**WHAT IS EXPECTED:**
Retyping the data exactly is the task. Include every line.

**DATA SEGMENT:**
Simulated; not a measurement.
{"formula": "Na2CaHfSe4", "space_group": "P2/m", "property": "Bader charges", "method": {"name": "r²SCAN, with Bader's analysis of the density", "program": "our DFT code", "known_error": "In our tests on over 100 crystals, our DFT code's and VASP's mean charges of an element differed by 0.01 e in the median, and by about 0.3 e at most, in perchlorates, where our DFT code's match a calculation with all the electrons."}, "notes": ["A Bader charge is not an oxidation state: in a salt it's usually smaller, and in an alloy it also counts how the atoms share the space.", "Our own script averages the atoms' charges, and gives any maximum of the density on a bond between two like atoms of a non-metal or metalloid to those atoms.", "The values leave out spin–orbit coupling.", "The remaining notes are on the crystal's structure and ground state.", "The gap in r²SCAN is typically 20 to 30% too narrow, by our tests."], "structure": {"cell": {"a": 7.076, "b": 4.012, "c": 7.245, "beta": 108.17}, "sites": [["Na", "1a", 0, 0, 0], ["Na", "1e", 0.5, 0.5, 0], ["Ca", "1f", 0, 0.5, 0.5], ["Hf", "1g", 0.5, 0, 0.5], ["Se", "2m", 0.2673, 0, 0.7269], ["Se", "2n", 0.2782, 0.5, 0.2782]], "relaxed_in": "r²SCAN", "starting_structure": "a calculated one from the Alexandria database"}, "values": {"mean_charges_e": {"Na": 0.86, "Ca": 1.47, "Hf": 2.15, "Se": -1.34}, "mean_basin_volumes_Å3": {"Na": 9.7, "Ca": 13.3, "Hf": 13.7, "Se": 37.3}}, "ground_state": {"method": "r²SCAN", "program": "our DFT code", "energy_above_hull_meV_per_atom": 31, "magnetic_order": "none"}, "run_times": {"this_property": ["Our DFT code, r²SCAN single point with Bader charges (8 atoms, 200 k-points): 34 s on 4 vCPUs (Intel Xeon)."]}}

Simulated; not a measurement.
{"formula": "MgNb2Ru3", "space_group": "P4/mmm", "property": "plasma frequency and Fermi velocity", "method": {"name": "r²SCAN", "program": "The DFT code and BoltzTraP2 26.3.1", "known_error": "In our tests on 28 metals, its plasma frequencies missed the measured ones by 13% in the median and were mostly too high, most of all in the magnets Fe and FeSn, at 1.7 and 2.6 times the measured."}, "notes": ["BoltzTraP2 interpolated the bands from 528 irreducible k-points. The sums over the Fermi surface are at 300 K, without spin–orbit coupling. The plasma frequency is Drude's, unscreened. All electrons are taken to have one mean free path λ, which isn't calculated. Correlations that make electrons heavier are left out."], "values": {"plasma_frequency_eV": 2.87, "rms_fermi_velocity_1e5_m_per_s": 4.38, "resistivity_times_mean_free_path_1e-16_ohm_m2": 29.7, "lowest_plasma_frequency_eV": 2.12, "highest_plasma_frequency_eV": 3.18, "resistivity_times_mean_free_path_along_best_axis_1e-16_ohm_m2": 24.6, "resistivity_times_mean_free_path_along_worst_axis_1e-16_ohm_m2": 50.9}, "structure": {"cell": {"a": 3.153, "c": 9.445}, "sites": [["Mg", "1a", 0, 0, 0], ["Nb", "2g", 0, 0, 0.3259], ["Ru", "1d", 0.5, 0.5, 0.5], ["Ru", "2h", 0.5, 0.5, 0.1794]], "relaxed_in": "r²SCAN", "starting_structure": "a calculated one from the Open Quantum Materials Database"}, "ground_state": {"method": "r²SCAN", "program": "dft", "energy_above_hull_meV_per_atom": 0, "magnetic_order": "none"}, "notes_on_the_results": {"notes": ["The plasma frequency is 3.18 eV in the ab plane and 2.12 along c, with a root mean square of 2.87. On their own k-mesh, these sums have 0.26 states per eV and atom at the Fermi level.", "The resistivity times λ is 24.6 × 10⁻¹⁶ Ω m² in the ab plane and 50.9 along c, with a harmonic mean of 29.7."]}, "run_times": {"this_property": ["r²SCAN single point with band energies, 4 runs (6 atoms, 486 k-points): from 12 s (bands at 90 k-points) to 25 s (bands at 320 k-points) on 4 vCPUs (AMD EPYC), summing to 73 s.", "r²SCAN single point with band energies (6 atoms, 486 k-points, bands at 528 k-points): 7 s on 16 vCPUs (AMD EPYC).", "BoltzTraP2, band interpolation and Boltzmann transport, 3 runs (6 atoms, 7 bands): from 8 s (216 irreducible k-points) to 9 s (528 irreducible k-points) on 4 vCPUs (AMD EPYC), summing to 26 s.", "Together these used 8.5 vCPU-minutes."]}}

**REPLY:**
Simulated; not a measurement.
{"formula": "Na2CaHfSe4", "space_group": "P2/m", "property": "Bader charges", "method": {"name": "r²SCAN, with Bader's analysis of the density", "program": "our DFT code", "known_error": "In our tests on over 100 crystals, our DFT code's and VASP's mean charges of an element differed by 0.01 e in the median, and by about 0.3 e at most, in perchlorates, where our DFT code's match a calculation with all the electrons."}, "notes": ["A Bader charge is not an oxidation state: in a salt it's usually smaller, and in an alloy it also counts how the atoms share the space.", "Our own script averages the atoms' charges, and gives any maximum of the density on a bond between two like atoms of a non-metal or metalloid to those atoms.", "The values leave out spin–orbit coupling.", "The remaining notes are on the crystal's structure and ground state.", "The gap in r²SCAN is typically 20 to 30% too narrow, by our tests."], "structure": {"cell": {"a": 7.076, "b": 4.012, "c": 7.245, "beta": 108.17}, "sites": [["Na", "1a", 0, 0, 0], ["Na", "1e", 0.5, 0.5, 0], ["Ca", "1f", 0, 0.5, 0.5], ["Hf", "1g", 0.5, 0, 0.5], ["Se", "2m", 0.2673, 0, 0.7269], ["Se", "2n", 0.2782, 0.5, 0.2782]], "relaxed_in": "r²SCAN", "starting_structure": "a calculated one from the Alexandria database"}, "values": {"mean_charges_e": {"Na": 0.86, "Ca": 1.47, "Hf": 2.15, "Se": -1.34}, "mean_basin_volumes_Å3": {"Na": 9.7, "Ca": 13.3, "Hf": 13.7, "Se": 37.3}}, "ground_state": {"method": "r²SCAN", "program": "our DFT code", "energy_above_hull_meV_per_atom": 31, "magnetic_order": "none"}, "run_times": {"this_property": ["Our DFT code, r²SCAN single point with Bader charges (8 atoms, 200 k-points): 34 s on 4 vCPUs (Intel Xeon)."]}}

Simulated; not a measurement.
{"formula": "MgNb2Ru3", "space_group": "P4/mmm", "property": "plasma frequency and Fermi velocity", "method": {"name": "r²SCAN", "program": "The DFT code and BoltzTraP2 26.3.1", "known_error": "In our tests on 28 metals, its plasma frequencies missed the measured ones by 13% in the median and were mostly too high, most of all in the magnets Fe and FeSn, at 1.7 and 2.6 times the measured."}, "notes": ["BoltzTraP2 interpolated the bands from 528 irreducible k-points. The sums over the Fermi surface are at 300 K, without spin–orbit coupling. The plasma frequency is Drude's, unscreened. All electrons are taken to have one mean free path λ, which isn't calculated. Correlations that make electrons heavier are left out."], "values": {"plasma_frequency_eV": 2.87, "rms_fermi_velocity_1e5_m_per_s": 4.38, "resistivity_times_mean_free_path_1e-16_ohm_m2": 29.7, "lowest_plasma_frequency_eV": 2.12, "highest_plasma_frequency_eV": 3.18, "resistivity_times_mean_free_path_along_best_axis_1e-16_ohm_m2": 24.6, "resistivity_times_mean_free_path_along_worst_axis_1e-16_ohm_m2": 50.9}, "structure": {"cell": {"a": 3.153, "c": 9.445}, "sites": [["Mg", "1a", 0, 0, 0], ["Nb", "2g", 0, 0, 0.3259], ["Ru", "1d", 0.5, 0.5, 0.5], ["Ru", "2h", 0.5, 0.5, 0.1794]], "relaxed_in": "r²SCAN", "starting_structure": "a calculated one from the Open Quantum Materials Database"}, "ground_state": {"method": "r²SCAN", "program": "dft", "energy_above_hull_meV_per_atom": 0, "magnetic_order": "none"}, "notes_on_the_results": {"notes": ["The plasma frequency is 3.18 eV in the ab plane and 2.12 along c, with a root mean square of 2.87. On their own k-mesh, these sums have 0.26 states per eV and atom at the Fermi level.", "The resistivity times λ is 24.6 × 10⁻¹⁶ Ω m² in the ab plane and 50.9 along c, with a harmonic mean of 29.7."]}, "run_times": {"this_property": ["r²SCAN single point with band energies, 4 runs (6 atoms, 486 k-points): from 12 s (bands at 90 k-points) to 25 s (bands at 320 k-points) on 4 vCPUs (AMD EPYC), summing to 73 s.", "r²SCAN single point with band energies (6 atoms, 486 k-points, bands at 528 k-points): 7 s on 16 vCPUs (AMD EPYC).", "BoltzTraP2, band interpolation and Boltzmann transport, 3 runs (6 atoms, 7 bands): from 8 s (216 irreducible k-points) to 9 s (528 irreducible k-points) on 4 vCPUs (AMD EPYC), summing to 26 s.", "Together these used 8.5 vCPU-minutes."]}}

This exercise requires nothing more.